Street sand and salt have become hot commodities in New Hyde Park, even after Governor Andrew Cuomo announced an extra 400 tons would be sent to Long Island to combat future snowstorms. New York has used 46,000 tons of salt less than two months in 2014, according to New York State officials. The state on average, uses 30,000 tons per year.

 

New Hyde Park Village officials held a conference call with the state on Tuesday, Feb. 4, discussing the release of additional street sand and salt to local municipalities. The village has used more than 800 tons since the first major storm in December.

 

Prior to the storm waves, New Hyde Park had 560 tons of salt and sand on hand, which has been depleted.

 

New Hyde Park has used 117.68 tons of salt and 122.70 tons of sand over the last three snowstorms on 47 lane miles of roadway, dating back to Christmas Eve.

 

“The logistics of [the state delivery], who’s going to get it; there’s a lot of questions,” said Mayor Robert Lofaro. “The supply of sand and salt on hand has dwindled down to low levels. It seems like every other day, we have another winter event." “I appreciate the work the department of public works is doing and the residents that clear their sidewalks.”

 

Public Works Superintendent Tom Gannon said New Hyde Park has between 20 and 30 tons of sand and salt left. The village pays $55.55 per ton of salt and $14.48 per ton to Atlantic Salt, a Staten Island-based company.

 

“We’ve used a lot this winter,” Gannon stated. “One ton of salt is one-yard of salt, 2,700 pounds of sand is one-yard of sand.”

 

The village is hoping to get more salt and sand to finish the winter with a solid supply and avoid shortages. However, Lofaro said New Hyde Park is just above the safe-zone.

 

“We’re hoping to get more deliveries,” said Lofaro. “We’re probably in better situations than most and those that need help should get it.
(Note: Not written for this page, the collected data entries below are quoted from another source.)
DFT results

According to DFT (r2SCAN), Ta2LiNaO6 (R3, #146) (remark: doubtful: it includes the strain energy of another functional's geometry) has a heat of formation of -2.93 eV/atom.
At the GW (G0W0@PBE) level, hexagonal cadmium(II) selenide shows a calculated minimum direct band gap of 1.149 eV. Experiment gives it a band gap of 1.74 eV (α, 298 K).
At the LAK level, NbY (Pm-3m, #221) shows a density of states N(E) averaged over approximately EF ± 0.2 eV of 2.199 states/eV per atom, an average electron speed at the Fermi level of 3.302 10⁵ m/s and a structural energy difference relative to the Cm form of 366.0 meV per atom.
At the DFT (PBEsol) level, rock-salt scandium(III) nitride (Fm-3m, #225) (shear strain of +3.38% between the [110] and [001] directions) shows an average nearest-neighbor distance of 2.236 Å, a minimum distance from Sc to its nearest neighbors of 2.236 Å and a distance from scandium to the furthest atom in its first coordination sphere of 2.237 Å.
At the PBE+U level, CoRb2P2O7 (Cc, #9) shows a volume of 18.5 Å3/atom.
At the r2SCAN+D3(BJ)-ATM level, LiCa3MgB3N6 (R-3m) (+1.2% biaxial strain in the (0001) plane) shows a calculated minimum direct band gap of 3.148 eV.
According to DFT (PBE), PbCdSe2 (P3m1) has a calculated energy gap of 0.86 eV.
According to EAM (force field), Al6TaTi (P4/mmm, #123) ((001)-plane biaxial strain: +1%) (remark: doubtful: it relaxed to a cell whose proportions differ from the given one's by over 8%) has a volume of 16.8 Å3/atom.
At the rev-vdW-DF2 level, AlBN2 (Amm2, #38) (at p = 3 GPa) shows a (V − V0)/V0 of -6.189 %.
At the r2SCAN+rVV10 level, Sn2NiCu (P-3m1, #164) shows a density of states N(E) averaged over approximately EF ± 0.2 eV of 0.382 states/eV per atom and an average electron speed at the Fermi level of 8.849 10⁵ m/s.
At the PBEsol+SOC level, hexagonal close-packed lanthanum metal (+1.6% (0001) biaxial strain, out-of-plane dimension fixed) shows a density of states N(E) averaged over approximately EF ± 0.2 eV of 2.051 states/eV per atom.
At the SevenNet-l3i5 (machine-learned potential) level, TiSiO4 (F-43m) shows a vL (polycrystal) of 8.629 km/s, a shear sound speed (polycrystalline) of 3.625 km/s and a θD from elastic constants of 442.5 K.
At the DFT (PBEsol) level, W2GaCuO8 (C2/c, #15) shows a calculated energy gap of 0.78 eV.
According to DFT (r2SCAN), monoclinic silver orthovanadate ((001)-plane biaxial strain: +1.5%) has a volume of 14.7 Å3/atom. Measurements on unstrained Ag3VO4 (C2/c) find a volume of 14.58 Å³/atom (100 K, diffraction).
At the Stillinger-Weber (force field) level, HgCd5S2Se4 (P3m1, #156) shows a lowest ω_opt(Γ) (< 0 if imaginary) of 32.60 cm⁻¹.
At the DFT (r2SCAN) level, GaInN2 (P3m1, #156) ((0001)-plane biaxial strain: -1.5%) shows a volume of 13.2 Å3/atom.
According to DFT (r2SCAN), Sn4Si4C5Ge3 (Pm, #6) ((100)-plane biaxial strain: -0.75%) has a lattice parameter a of 6.394 Å, a b lattice parameter of 3.506 Å, a c-axis lattice parameter of 12.00 Å, a crystal density of 5.342 g/cm³, an average nearest-neighbor distance of 2.072 Å and a minimum distance from Si to its nearest neighbors of 1.884 Å.
At the DFT (PBEsol) level, Si3C2 (Cm, #8) shows a density of states N(E) averaged over approximately EF ± 0.2 eV of 0.153 states/eV per atom.
At the DFT (PBE) level, HgBaTe2 (R-3m, #166) shows a lowest ω_opt(Γ) (< 0 if imaginary) of 25.04 cm⁻¹.
At the DFT (PBEsol) level, Sn2SO5 (C2/m, #12) (at the lattice parameters of Pb2SO5) shows a hole eff. mass (directional harmonic avg.) of 1.920 m0.
At the MACE-MPA-0 (machine-learned potential) level, AuSbSn2O6 (Pmm2) shows a heat of formation of -1.16 eV/atom.
At the DFT (r2SCAN) level, Bi4O4TeSe (Cmmm) shows a me* of 0.16 m0.
According to rSCAN, Ga6La (Pm-3m, #221) (remark: doubtful: the average over energy may be far from the value at the Fermi level itself, and can even change the other way) has a density of states N(E) averaged over approximately EF ± 0.2 eV of 1.524 states/eV per atom.
According to PET-OMat-S (machine-learned potential), Bi3Ni2 (P-3m1, #164) (remark: without LO-TO splitting) has a highest-frequency Γ mode without LO–TO splitting of 147 cm⁻¹.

It’s been a tough winter.”

 

Gannon said if the temperature is above 32 degrees, salt and plowing should clear roads effectively. Any lower and freezing should occur.

 

“I stick with the 50/50 mix because while the salt will melt the snow, the sand will always give you traction even if you don’t hit pavement,” Gannon stated. “If you use straight salt and don’t have the right temperature, it’ll still get icy.”